What a fun and authentic post – I LOVE IT. I actually believe that perfection on ANYTHING is an illusion. Instagram, Pinterest, blogs – there is so much pressure to be “on” that we forget – it is all a process..We are in process of discovering more and more about who we are and who we’ve com Tobe. Your kids and the experience you had with them – yes! That is a win, mama!! Quality time = quality life. Never will we say on our death bed, I should have done better on my Pinterest post (LOL). I celebrate you, dear Heart. Keep posting away…I’ll follow you – see you on Pinterest (or any other channel we might find each other) <3 Hugs, Evelyn
What an incredibly sweet comment! Thank you so much for your kind words and encouragement. Getting comments like this, makes blogging SO incredibly worth it. I will follow you as well.
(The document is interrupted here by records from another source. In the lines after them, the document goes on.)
Relaxed structures from a DFT study of Cd on Ga's site at the coherent twin boundary on (111) in GaAs (F-43m); a rotation twin

They can include metastable forms, forms that only their symmetry keeps from distorting, and reference structures, such as a clean host or a free molecule. Many lattices were held, and may come from another functional. Learned potentials proposed many of the starting structures, and made any amorphous part.

A periodic cell with the fault and a point defect at one site (120 As, 1 Cd and 119 Ga atoms, charge -1), relaxed in r2SCAN:
240
Lattice="12.0318 -6.9465 0 0 13.8931 0 0 0 32.7749" pbc="T T T"
Ga 0.001 0.001 -0.001
Ga 4.01 0.001 -0.001
Ga 2.005 3.473 -0.001
As 6.008 -3.469 2.44
As 10.006 -3.462 2.41
As 0.007 0.005 2.447
As 4.003 0.004 2.447
As 8.014 0.005 2.44
As 2.004 3.464 2.447
As 6.035 3.485 2.41
As 10.034 3.477 2.439
As -0.001 6.938 2.44
As 4.011 6.938 2.44
As 8.028 6.951 2.439
As 2.005 10.397 2.41
Ga 8.015 -4.624 3.256
Ga 11.999 -4.613 3.258
Ga 6.006 -1.152 3.267
Ga 10.017 -1.156 3.256
Ga 4.042 2.334 3.256
Ga 8.027 2.323 3.256
Ga 2.005 5.778 3.267
Ga 6.025 5.79 3.256
Ga 10.036 5.795 3.267
Ga 0.003 9.254 3.256
Ga 4.007 9.254 3.256
Ga 2.005 12.699 3.257
As 11.936 -4.576 5.672
As 6 -1.148 5.72
As 10.002 -1.138 5.709
As 8.051 2.327 5.709
As 12.027 2.284 5.709
As 4.106 2.371 5.671
As 2.005 5.77 5.72
As 6.041 5.809 5.709
As 10.043 5.798 5.72
As 4.015 9.231 5.709
As 7.991 9.274 5.709
As 2.006 12.624 5.672
Ga 10.005 -5.759 6.515
Ga 8.006 -2.306 6.526
Ga 11.996 -2.312 6.514
Ga 6.037 1.188 6.514
Ga 10.027 1.158 6.531
Ga 4.048 4.634 6.515
Ga 8.037 4.64 6.526
Ga 2.006 8.086 6.527
Ga 6.016 8.105 6.531
Ga 0.016 11.544 6.515
Ga 3.996 11.545 6.515
Cd 2.006 1.158 6.553
As 10.034 -5.782 8.997
As 8.021 -2.315 9.001
As 12.03 -2.326 8.997
As 6.008 1.164 8.997
As 10.027 1.157 9.005
As 4.013 4.621 8.997
As 8.022 4.631 9.002
As 2.006 8.103 9.002
As 6.016 8.104 9.006
As 0.01 11.58 8.998
As 4.001 11.581 8.997
As 2.005 1.157 9.141
Ga 8.027 -4.634 9.816
Ga 6.01 -1.155 9.807
Ga 10.033 -1.163 9.817
Ga 8.014 2.312 9.816
Ga 2.005 5.782 9.807
Ga 6.01 5.784 9.817
Ga 10.032 5.792 9.807
Ga 0.001 9.268 9.817
Ga 4.01 9.269 9.817
Ga 2.005 -1.152 9.861
Ga 0.005 2.312 9.861
Ga 4.005 2.312 9.86
As 8.021 -4.628 12.279
As 12.015 -4.621 12.314
As 6.014 -1.156 12.272
As 10.024 -1.158 12.279
As 4.029 2.325 12.313
As 8.023 2.319 12.279
As 2.006 5.785 12.272
As 6.02 5.788 12.279
As 10.031 5.791 12.272
As 0.004 9.259 12.279
As 4.01 9.259 12.279
As 2.006 12.715 12.314
Ga 6.014 -3.472 13.091
Relaxed structures: Fm-3m LiCl(100) on Pnma LaBO3(101)

4 cells of LiCl(100) on 1 of LaBO3(101), with [001] along [010]; the film is strained by +0.5% and −0.9% in the plane and +0.4% along its normal. The learned potential PET-MAD placed the film on the substrate, for up to three pairs of terminations. DFT then relaxed up to 6 Å on each side of the interface, with the rest of the substrate held and the rest of the film rigid, and the same atoms of each slab alone.

The interface (16 B, 32 Cl, 16 La, 32 Li and 48 O atoms), relaxed in r2SCAN+rVV10:
144
Lattice="5.1083 0 0 0 10.0764 0 0 0 51.84" pbc="T T F"
O 5.049 9.9 6.748
O 2.606 9.908 6.754
B 3.83 0.333 7.092
La 1.274 1.937 7.218
O 0.097 4.09 7.554
O 2.449 4.072 7.581
O 3.836 1.513 7.846
B 1.275 4.732 7.813
La 1.276 8.255 7.867
O 3.832 7.54 8.421
O 1.282 5.943 8.486
La 3.829 5.213 9.244
B 3.832 8.566 9.322
O 1.279 1.774 9.505
O 2.65 9.143 9.73
O 5.015 9.141 9.729
B 1.279 2.987 10.178
La 3.833 1.369 10.268
O 0.093 3.537 10.571
O 2.465 3.531 10.584
O 2.644 6.494 11.399
O 5.018 6.494 11.399
B 3.831 7.037 11.828
La 1.278 8.622 11.756
O 0.091 0.855 12.242
O 2.463 0.855 12.242
La 1.277 4.754 12.542
O 3.831 8.205 12.546
B 1.277 1.437 12.625
O 3.831 4.145 13.236
O 1.277 2.506 13.483
B 3.831 5.214 14.094
La 3.831 1.897 14.177
O 1.277 8.523 14.172
O 2.645 5.797 14.476
O 5.018 5.797 14.476
B 1.277 9.69 14.891
La 3.831 8.074 14.979
O 0.091 0.17 15.312
O 2.463 0.17 15.312
O 2.645 3.136 16.152
O 5.018 3.136 16.152
La 1.277 5.308 16.485
B 3.831 3.692 16.573
O 0.091 7.585 16.988
O 2.463 7.585 16.988
La 1.277 1.408 17.287
O 3.831 4.859 17.292
B 1.277 8.168 17.37
O 3.831 0.799 17.981
O 1.277 9.237 18.228
B 3.831 1.868 18.839
O 1.277 5.177 18.918
La 3.831 8.628 18.922
O 2.645 2.451 19.222
O 5.018 2.451 19.222
La 3.819 4.748 19.709
B 1.277 6.341 19.654
O 0.094 6.897 20.075
O 2.464 6.88 20.085
O 5.029 9.854 20.819
O 2.66 9.82 21.013
La 1.277 1.936 21.207
B 3.87 0.319 21.306
O 0.06 4.281 21.674
O 2.421 4.204 21.778
O 3.901 1.529 21.965
B 1.232 4.807 22.143
La 1.251 8.119 22.163
O 3.806 7.399 22.893
O 1.238 5.827 23.056
La 3.768 5.121 23.628
O 1.455 1.643 23.653
B 3.814 8.539 23.668
O 4.944 9.311 23.706
O 2.668 9.008 24.249
La 3.829 1.276 24.317
B 1.31 2.859 24.314
O 0.046 3.355 24.405
O 2.442 3.43 24.838
Li 2.285 8.653 26.054
Cl 2.842 6.236 26.474
Li 2.528 3.726 26.75
Cl 2.738 1.135 27.14
Cl 0.142 8.795 27.073
Cl 0.13 3.683 27.378
Li 0.054 6.279 27.351
Li 0.288 1.167 27.604
Cl 0.153 6.258 29.741
Li 0.147 8.736 29.694
Li 2.735 1.151 29.839
Li 0.139 3.723 29.784
Cl 2.7 3.74 29.813
Cl 2.707 8.712 29.811
Cl 0.164 1.16 29.884
Li 2.703 6.249 29.941
Li 0.148 1.186 32.363
Cl 2.702 1.186 32.363
Cl 0.148 3.705 32.363
Li 2.702 3.705 32.363
Li 0.148 6.224 32.363
Cl 2.702 6.224 32.363
Cl 0.148 8.744 32.363
Li 2.702 8.744 32.363
Cl 0.148 1.186 34.913
Li 2.702 1.186 34.913
Li 0.148 3.705 34.913
Cl 2.702 3.705 34.913
Cl 0.148 6.224 34.913
Li 2.702 6.224 34.913
Li 0.148 8.744 34.913
Cl 2.702 8.744 34.913
Li 0.148 1.186 37.463
Cl 2.702 1.186 37.463
Cl 0.148 3.705 37.463
Li 2.702 3.705 37.463
Li 0.148 6.224 37.463
Cl 2.702 6.224 37.463
Cl 0.148 8.744 37.463
Li 2.702 8.744 37.463
Cl 0.148 1.186 40.013
Li 2.702 1.186 40.013
Li 0.148 3.705 40.013
Cl 2.702 3.705 40.013
Cl 0.148 6.224 40.013
Li 2.702 6.224 40.013
Li 0.148 8.744 40.013
Cl 2.702 8.744 40.013
Cl 2.701 1.185 42.535
Cl 0.147 3.704 42.535
Cl 2.701 6.223 42.535
Cl 0.147 8.742 42.535
Li 0.158 1.192 42.601
Li 2.712 3.711 42.601
Li 0.158 6.23 42.601
Li 2.712 8.749 42.601
Li 2.705 1.19 44.967
Li 0.151 3.709 44.967
Li 2.705 6.228 44.967
Li 0.151 8.747 44.967
Cl 0.151 1.186 45.144
Cl 2.705 3.705 45.144
Cl 0.151 6.224 45.144
Cl 2.705 8.743 45.144

The strained slab of Fm-3m LiCl(100) alone (32 Cl and 32 Li atoms), relaxed in r2SCAN+rVV10:
64
Lattice="5.1083 0 0 0 10.0764 0 0 0 32" pbc="T T F"
Cl 2.682 1.182 7.048
Cl 0.128 3.696 7.044
Cl 2.685 6.217 7.042
Cl 0.127 8.739 7.046
Li 0.126 1.182 7.23
Li 2.676 3.703 7.23
Li 0.101 6.215 7.228
Li 2.684 8.738 7.233
Li 2.681 1.187 9.577
Li 0.126 3.696 9.578
Li 2.683 6.222 9.576
Li 0.128 8.735 9.579
Cl 0.125 1.181 9.654
Cl 2.68 3.701 9.654
Cl 0.125 6.217 9.65
Cl 2.68 8.736 9.651
Li 0.124 1.182 12.177
Cl 2.678 1.182 12.177
Cl 0.124 3.701 12.177
Li 2.678 3.701 12.177
Li 0.124 6.22 12.177
Cl 2.678 6.22 12.177
Cl 0.124 8.739 12.177
Li 2.678 8.739 12.177
Cl 0.124 1.182 14.727
Li 2.678 1.182 14.727
Li 0.124 3.701 14.727
Cl 2.678 3.701 14.727
Cl 0.124 6.22 14.727
Li 2.678 6.22 14.727
Li 0.124 8.739 14.727
Cl 2.678 8.739 14.727
Li 0.124 1.182 17.277
Cl 2.678 1.182 17.277
Cl 0.124 3.701 17.277
Li 2.678 3.701 17.277
Li 0.124 6.22 17.277
Cl 2.678 6.22 17.277
Cl 0.124 8.739 17.277
Li 2.678 8.739 17.277
Cl 0.124 1.182 19.827
Li 2.678 1.182 19.827
Li 0.124 3.701 19.827
Cl 2.678 3.701 19.827
Cl 0.124 6.22 19.827
Li 2.678 6.22 19.827
Li 0.124 8.739 19.827
Cl 2.678 8.739 19.827
Cl 2.677 1.18 22.349
Cl 0.123 3.699 22.349
Cl 2.677 6.219 22.349
Cl 0.123 8.738 22.349
Li 0.134 1.187 22.415
Li 2.688 3.706 22.415
Li 0.134 6.225 22.415
Li 2.688 8.744 22.415
Li 2.681 1.185 24.782
Li 0.127 3.704 24.782
Li 2.681 6.223 24.782
Li 0.127 8.742 24.782
Cl 0.127 1.181 24.958
Cl 2.681 3.7 24.958
Cl 0.127 6.219 24.958
Cl 2.681 8.738 24.958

You are right with the quality time = quality life. <3 Hugs back! - Jennifer
This really touches a nerve for me and I think it applies to so much, particularly living in these times. Thank you for the reminder that we don’t always have to be perfect.
It is an easy trap to get caught in. For YEARS I hated doing any sort of project because it did not turn out Just like the picture or like it was “supposed” to. It took me way to long to let go and just enjoy the process. Thank you so much for your heart-felt comment!